The barrier for the radical isomerization CH3Oo --> oCH2OH is calculated by CBS-QB3 to be 29.7 kcal mol-1 and lies higher (by 5.7 kcal mol-1) than the dissociation limit CH2O+Ho. Hence, CH3Oo does not isomerize to the more stable oCH2OH on its own. However, this barrier is reduced to 15.8 kcal mol-1 when the CH3Oo radical is coordinated with protonated methanol (CH3-Oo...H-O(H)-CH3+) and the CH3Oo -->oCH2OH rearrangement can now take place within the complex. This rearrangement, which results in the hydrogen-bridged radical cation oCH2-O(H)...H-O(H)-CH3+ can be viewed as an acid catalyzed rearrangement. The ion CH3-Oo...H-O(H)-CH3+ represents the most stable form of the methanol dimer radical cation.

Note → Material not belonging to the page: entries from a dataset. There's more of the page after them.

## chalcopyrite Ga$_2$PAs
HSE06@PBE results
computed band gap: 2.0 eV
observed: Ga2PAs (alloy, F-43m): band gap = 2.0 eV (300 K)

## (100) β-GaAlO$_3$ surface, film thickness 11.5 Å
DFT-LDA results
average nearest-neighbor distance ⟨d$_{NN}$⟩: 1.829 Å
slab thickness between the outermost nuclei: 9.746 Å
minimum atomic pair distance r$_{min}$: 1.799 Å

## Na$_2$BiSbO$_4$ (space group C2, #5)
DFT (PBE) results
mean interatomic distance between bismuth and its 4 nearest neighbouring atoms: 2.249 Å
mean interatomic distance between antimony and its 4 nearest neighbouring atoms: 2.121 Å

## Ca2AgZn (space group Amm2)
PET-MAD-S 1.6 (machine-learned potential) results
remark: without LO-TO splitting
highest phonon wavenumber at q = 0 (without LO–TO splitting): 174 cm⁻¹

## In$_3$GaSe$_3$S (space group Cm, #8)
PBE+D4 results
m$_h$* (harmonic average over directions): 0.175 m0

## bcc elemental iron (space group Im-3m, #229)
RPBE results
D(E) averaged from about 0.4 eV below to about 0.4 eV above E$_F$: 0.957 states/eV per atom
spin polarization near the Fermi level: 22.31 %
max. atomic spin moment m$_s$: 2.298 μ_B
observed: ordered moment = 2.175 μB (α, for Fe, 300 K, spin moment)

## In4AlGaP4As2 (space group Cm)
PET-OMAD-S (machine-learned potential) results
bulk modulus B$_0$: 64 GPa

## Sn3ZnO4 (space group P-1)
DFT (PBEsol) results
unit-cell edge length a: 5.943 Å
unit-cell edge length b: 5.985 Å
c-axis length: 7.946 Å
mass density: 5.883 g/cm3
average nearest-neighbor distance ⟨d$_{NN}$⟩: 2.087 Å
mean interatomic distance between zinc and its 4 nearest neighbouring atoms: 2.003 Å

## (001) rock-salt titanium(III) nitride surface (space group Fm-3m, #225), film thickness 18.9 Å
DFT (PBE) results
remark: doubtful: it includes the strain energy of another functional's geometry
specific surface energy: 1.1 J/m^2

## RuRh (space group R-3m, #166), neutral oxygen interstitial, 32-atom supercell
DFT (PBEsol) results
D(E) averaged from about 0.4 eV below to about 0.4 eV above E$_F$: 1.083 states/eV per atom

## ScGe2SbTe5 (space group P3m1)
r2SCAN meta-GGA results
remark: doubtful: it includes the strain energy of another functional's geometry
formation energy per atom: -0.4 eV/atom

## Pt$_3$NiAl$_4$ (space group R3, #146)
DFT (PBEsol) results
unit-cell edge length a: 6.807 Å
c-axis length: 8.312 Å

## Zn$_2$SSe (space group P6$_3$mc, #186), nitrogen replacing sulfur, substituted fraction x = 1/8
DFT (PBE) results
unit-cell edge length a: 3.893 Å
c-axis length: 12.93 Å
average bond length at the dopant site (4 nearest neighbors): 1.994 Å
relative change in mean atomic volume: -3.175 %

## (100) theta-aluminium oxide surface (space group C2/m, #12), film thickness 11.6 Å
DFT (PBE) results
conduction band minimum below the vacuum level: 2.6 eV
observed: Al2O3 (phase not stated): electron affinity = 1.92 eV

## GeBi2Te4 (space group R-3m), neutral Cu interstitial, 28-atom cell, from the pure elements
r²SCAN+rVV10 results
ΔE$_f$: 1.1 eV

## CaAl2PbSi (space group P3m1), (11-20) surface, 8.7 Å film
PBE+D3(BJ) results
remark: doubtful: it includes the strain energy of another functional's geometry
specific surface energy: 0.8 J/m^2

## HfZr$_3$O$_8$ (space group Amm2, #38), neutral oxygen monovacancy (site 1 of 6), 24-atom supercell
DFT (PBE) results
computed maximum gap around the Fermi energy: 2.814 eV
computed gap between the highest occupied and lowest unoccupied levels: 1.122 eV

## TiIrO$_4$ (space group Pmmm, #47), phosphorus replacing oxygen (next to 1 Ir and 2 Ti), substituted fraction x = 1/16
r2SCAN meta-GGA results
remark: doubtful: it includes the strain energy of another functional's geometry
energy of substitution: 6.1 eV

## ZrTi$_2$N$_3$ (space group I4/mmm, #139), molybdenum replacing zirconium, substituted fraction x = 1/5
SCAN results
D(E) averaged from about 0.4 eV below to about 0.4 eV above E$_F$: 0.396 states/eV per atom

## beta-trisilicon tetranitride (space group P6$_3$/m, #176)
PW91 results
remark: doubtful: it includes the strain energy of another functional's geometry
formation energy per atom: -1.1 eV/atom
observed: formation enthalpy = -828 kJ/mol (powder, 298.15 K, fluorine combustion calorimetry)

## TaNbC2 (space group C2/m), (010) surface, 7.9 Å film
r2SCAN meta-GGA results
workfunction: 3.8 eV

## (110) Heusler TiAlRu$_2$ surface, film thickness 8.5 Å
PET-OMAD-S (machine-learned potential) results
specific surface energy: 2.6 J/m^2

## TaWMo2Se8 (space group Pmm2), neutral Se vacancy (site 1 of 4), 24-atom cell, from the pure elements
PBE+D3(BJ) results
ΔE$_f$: 3.3 eV

## (110) zinc-blende gallium bismide surface, film thickness 4.6 Å
PBE+D3(BJ) results
conduction band minimum below the vacuum level: 3.8 eV

## (110) chalcopyrite CGSe surface (space group I-42d, #122), film thickness 8.0 Å
r²SCAN+D3(BJ) results
conduction band minimum below the vacuum level: 3.8 eV
observed: CuGaSe2 (I-42d): electron affinity = 4 eV

## (10-10) w-boron nitride surface (space group P6$_3$mc, #186), film thickness 13.2 Å
DFT (PBEsol) results
computed band gap: 3.8 eV
observed: bulk BN (h-BN, P63/mmc): band gap = 6.1 eV

## (111) L12 Pt$_3$Mn surface (space group Pm-3m, #221), film thickness 11.3 Å
RPBE results
magnetic moment: 1.1 μB per atom

## B2 ruthenium monoaluminide, neutral ruthenium monovacancy, 32-site supercell, μ_Al at the Al-rich limit
r2SCAN meta-GGA results
ΔE$_f$: 0.2 eV

## Lu2LaIn5Ga4 (space group Pmm2), neutral La-on-In antisite (site 5 of 5), 24-atom cell, from the pure elements
DFT (PBEsol) results
ΔE$_f$: 0.7 eV

## tetragonal NbZrHfVO8 (space group I-4, no. 82)
LAK results
max. atomic spin moment m$_s$: 1.835 μ_B

## HfZrSi$_2$O$_8$ (space group I-4m2, #119), bismuth replacing silicon (site 1 of 2), substituted fraction x = 1/6
MACE-MPA-0 (machine-learned potential) results
energy of substitution: 8.6 eV

## Td-tungsten(IV) telluride, two-dimensional crystal, layer count 3
DFT-LDA results
D(E) averaged from about 0.2 eV below to about 0.2 eV above E$_F$: 0.213 states/eV per atom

The ion oCH2-O(H)...H-O(H)-CH3+ can fragment directly to CH3OH2+ + oCH2OH or it can rearrange further to produce the hydrogen-bridged radical cation oCH2-O+(CH3)-H...OH2, which is the dimethylether ylid cation solvated by water. This species can dissociate to its components or tho CH2=O...H+...OH2+CH3o via an SN2 type reaction. Alternatively, oCH2-O+(CH3)-H...OH2 may undergo "proton-transport catalysis" to produce the complex ion CH3-O-CH3o+...OH2 which then dissociates. Our calculations confirm for the most part recent experimental findings on the methanol dimer radical cation [Y.-P. Tu, J.L. Holmes, J. Am. Chem. Soc. 112 (2000) 3695] but they also provide a different mechanism for the key isomerization reaction observed in that study.